It wasn’t until university that I met people who were of different religions, nationalities, and sexual orientations.
University provided me with culture.
I will never take for granted walking through the student centre and each day passing a new group of students standing up for something they believe in, subtly educating us on the world outside our classroom walls. To these students that were constantly standing up for their beliefs and what they were passionate about, thank you. I’m sure every school has its own version of this social justice demonstration, and I feel as though these students are key to the school’s heartbeat. Thank you for not letting us, the college student body, turn a blind eye and ignore what’s happening in the world simply because we’ve been privileged enough to be engulfed by our own stresses of midterms and internship recruitment.
University provided me with diversity. I was raised Catholic and attended a Catholic school my whole life so unfortunately, I couldn’t tell you a single thing about Judaism until I met a Jewish girl living in my residence in my first year. I can’t even put into words what I have learned about other religions just from interacting with my friends and classmates; to me that knowledge is greater than any accounting exam. I have an appreciation for their religions and understand their norms, and as someone who prides themselves on being culturally intelligent, I would hate to offend someone because of my cultural ignorance. Thanks to university, that ignorance has dissolved.

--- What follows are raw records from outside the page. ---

As6Hf4Ir7 (space group Im-3m, No. 229) by ML-r²SCAN -> bulk elastic modulus 207 GPa
GdRhO2(OH)2 (space group P21) by ML-r²SCAN+rVV10 -> bulk elastic modulus 136 GPa
Ge2N8Zr5 (space group Cmmm, No. 65) by ML-r²SCAN -> bulk elastic modulus 205 GPa
Cr15Eu2In10V3W20 (space group P4/mmm, No. 123) by ML-r²SCAN -> bulk elastic modulus 133 GPa
Pu3Ni13B2 (space group P6/mmm) by ML-r²SCAN -> bulk elastic modulus 169 GPa
GeRuS4Sn2 (space group P1, No. 1) by ML-r²SCAN -> bulk elastic modulus 70 GPa
Al14V35SnTe3As7 (space group Pmma) by ML-r²SCAN -> bulk elastic modulus 107 GPa
Y3AgO6 (space group P2/m) by ML-r²SCAN -> bulk elastic modulus 143 GPa
AsPtZr (space group Pmmn, No. 59) by ML-r²SCAN -> bulk elastic modulus 166 GPa
LiN4PaSr3 (space group Pnna, No. 52) by ML-r²SCAN -> bulk elastic modulus 82 GPa
GeLiNi2O6 (space group R3, No. 146) by ML-r²SCAN+U -> bulk elastic modulus 180 GPa
Gd3I8K2Y (space group P-1, No. 2) by ML-r²SCAN -> bulk elastic modulus 16 GPa
NbS48Ti10V17 (space group C2/m, No. 12) by ML-r²SCAN -> bulk elastic modulus 63 GPa
AuCoPdIn (space group F-43m) by ML-r²SCAN -> bulk elastic modulus 141 GPa
Ca2GeS4Sn (space group Imma, No. 74) by ML-r²SCAN+rVV10 -> bulk elastic modulus 65 GPa
LaMgNaO6W (space group C2/m, No. 12) by ML-r²SCAN -> bulk elastic modulus 135 GPa
gallium(III) sulfide (space group P-3m1, No. 164) by ML-r²SCAN+rVV10 -> bulk elastic modulus 39 GPa
Au2Ca2InMn3 (space group Cm, No. 8) by ML-r²SCAN -> bulk elastic modulus 62 GPa
InPtRh2Tb (space group P4mm, No. 99) by ML-r²SCAN -> bulk elastic modulus 151 GPa
Ho3Cr3Ga2Al (space group P-62m) by ML-r²SCAN -> bulk elastic modulus 78 GPa
As8GePRh20 (space group P6, No. 168) by ML-r²SCAN -> bulk elastic modulus 215 GPa
BeHgMg2Ni4Te8 (space group P-1, No. 2) by ML-r²SCAN+rVV10 -> bulk elastic modulus 51 GPa
BiPt2 (space group P6_3/mmc, No. 194) by ML-r²SCAN+rVV10 -> bulk elastic modulus 165 GPa
Bi4Te3As15Se6S2 (space group Cm) by ML-r²SCAN+rVV10 -> bulk elastic modulus 30 GPa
# Learned estimates of DFT results for materials that may not exist (not calculations)

ML-r2SCAN+rVV10 with HSE06 band edges run on film of Cu(111) on LiNbO3(11−20) (lithium niobate type) finished: electron barrier = 0.8 eV
ML-HSE06+D3 run on Li2GeTeSeS (P1) finished: energy of formation = -0.8 eV per atom
ML-HSE run on PbAg2Cl4 (C2/m) finished: predicted band gap = 3.6 eV
ML-r2SCAN+rVV10 run on tetragonal NbP(001) grown on SiC(100) (F-43m) (remark: this method failed a lab check) finished: work of separation = 5.2 J/m²
ML-r²SCAN run on amorphous SiO2/HfO2 with an oxide layer of 50% P and 50% Rb (remark: a learned potential made the glass; this method failed a lab check; the HfO2 is largely crystalline) finished: threshold shift = -1.19 V
ML-r2SCAN+rVV10 with HSE06 band edges run on cubic PrMg(100) on tetragonal SnO(001) (remark: this method failed a lab check; 4f levels left out) finished: electron barrier = -0.2 eV
ML-RPBE run on (011)-oriented MnTi7N8 surface (Imm2) finished: adsorption energy of H by RPBE = -0.2 eV
ML-r²SCAN run on amorphous 33.9Al2O3–27.4La2O3–38.7BaO (mol%) (remark: a learned potential made the glass) finished: static dielectric constant = 16
ML-HSE run on amorphous Si62Sc29Mg9 oxide (remark: a learned potential made the glass) finished: predicted gap with tail states = 5.6 eV
ML-r²SCAN run on Ta2Al4B2Mo9 (R3m) finished: shear modulus = 117 GPa
ML-HSE run on Mg3BN3 (P63/m), Gd_Mg defect (remark: further charges may be stable; 4f levels left out) finished: transition level above valence band (+1/0) = 2.8 eV
ML-HSE run on tetragonal HgAg2I4 finished: electronic permittivity = 4.9
ML-r2SCAN+rVV10 with HSE06 band edges run on tetragonal W5Si3(100) on tetragonal ZrSiO4(110) (remark: this method failed a lab check) finished: electron barrier = 1.5 eV
ML-HSE06+SOC run on In0.875Ga0.125As0.125P0.875/In0.125Ga0.875As heterojunction on GaSb(001) (remark: this method failed a lab check) finished: electron barrier from the first layer into the second = -0.3 eV
ML-r²SCAN run on ZnS(110) covered by V3Rh finished: interface energy = 1.1 J/m²
ML-r2SCAN, quasi-harmonic to first order run on AuPdSn2Fe14Al2 (P4/mmm) finished: mean linear thermal expansion at 300 K by r2SCAN = 13 10⁻⁶/K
* ordered Hf0.5Zr0.5O2 (space group P-1, triclinic), (111) surface plane, from the bulk band edges: ML-DFT-r2SCAN valence band maximum below the vacuum level 7.2 eV
* SnS(100)/SiB3(100) junction: ML-r²SCAN+rVV10 with HSE06 band edges VBO (film − the substrate) 0.6 eV
* 39.9Sc2O3–60.1SiO2 glass (mol%): an ML model of a learned potential mass density (ρ) 3.1 g cm⁻³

I understand that these lessons on culture are very dependent on the individual. There’s definitely students that have carried their high school norms onto university; staying with the same friend group, not reaching out and meeting new people. Or some post-secondary institutions are also just not as diverse; maybe your school was specific to a certain religion, or maybe the demographic that was attracted by that school’s recruitment efforts was narrow in scope.
Regardless of the situation I believe that in today’s society cultural intelligence is now becoming the norm- it’s becoming the expectation. Technology has eliminated the excuse of “not knowing”, learning about what is going on in the world, whether it be politically or socially is easier than it has ever been before. So if cultural intelligence is something that your college degree wasn’t able to, or hasn’t provided to you, I’m sorry from the bottom of my heart. Why?
Well for starters, those diverse relationships were some of the more powerful ones I made in university. But more frankly, not graduating with the sense of diversity is basically like graduating one credit shorter than the rest of the world.